Yes, Apache JMeter is our common law trademark referring to our load and 
functional testing software.

Please note that trademark law is all about a consumer confusion around 
*specific* goods or services.  I.e. using a trademarked name is only a 
problem if people seeing your name (on a web page, or on a concert 
billboard) would be confused between your J-Meter and our JMeter.  A 
good explanation of this kind of situation is here:

http://cyber.law.harvard.edu/metaschool/fisher/domain/tm.htm#8

"7. What constitutes trademark infringement?

If a party owns the rights to a particular trademark, that party can sue 
subsequent parties for trademark infringement. 15 U.S.C. 1114, 1125. The 
standard is "likelihood of confusion." To be more specific, the use of a 
trademark in connection with the sale of a good constitutes infringement 
if it is likely to cause consumer confusion as to the source of those 
goods or as to the sponsorship or approval of such goods.

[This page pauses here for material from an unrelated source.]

DFT results

Sc5Ga2N7 (space group C2/m), (100) surface, 9.8 Å film / r2SCAN+SOC / computed band gap: 1.36 eV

In deciding 
whether consumers are likely to be confused, the courts will typically 
look to a number of factors, including: (1) the strength of the mark; 
(2) the proximity of the goods; (3) the similarity of the marks; (4) 
evidence of actual confusion; (5) the similarity of marketing channels 
used; (6) the degree of caution exercised by the typical purchaser; (7) 
the defendant's intent. Polaroid Corp. v. Polarad Elect. Corp., 287 F.2d 
492 (2d Cir.), cert. denied, 368 U.S. 820 (1961).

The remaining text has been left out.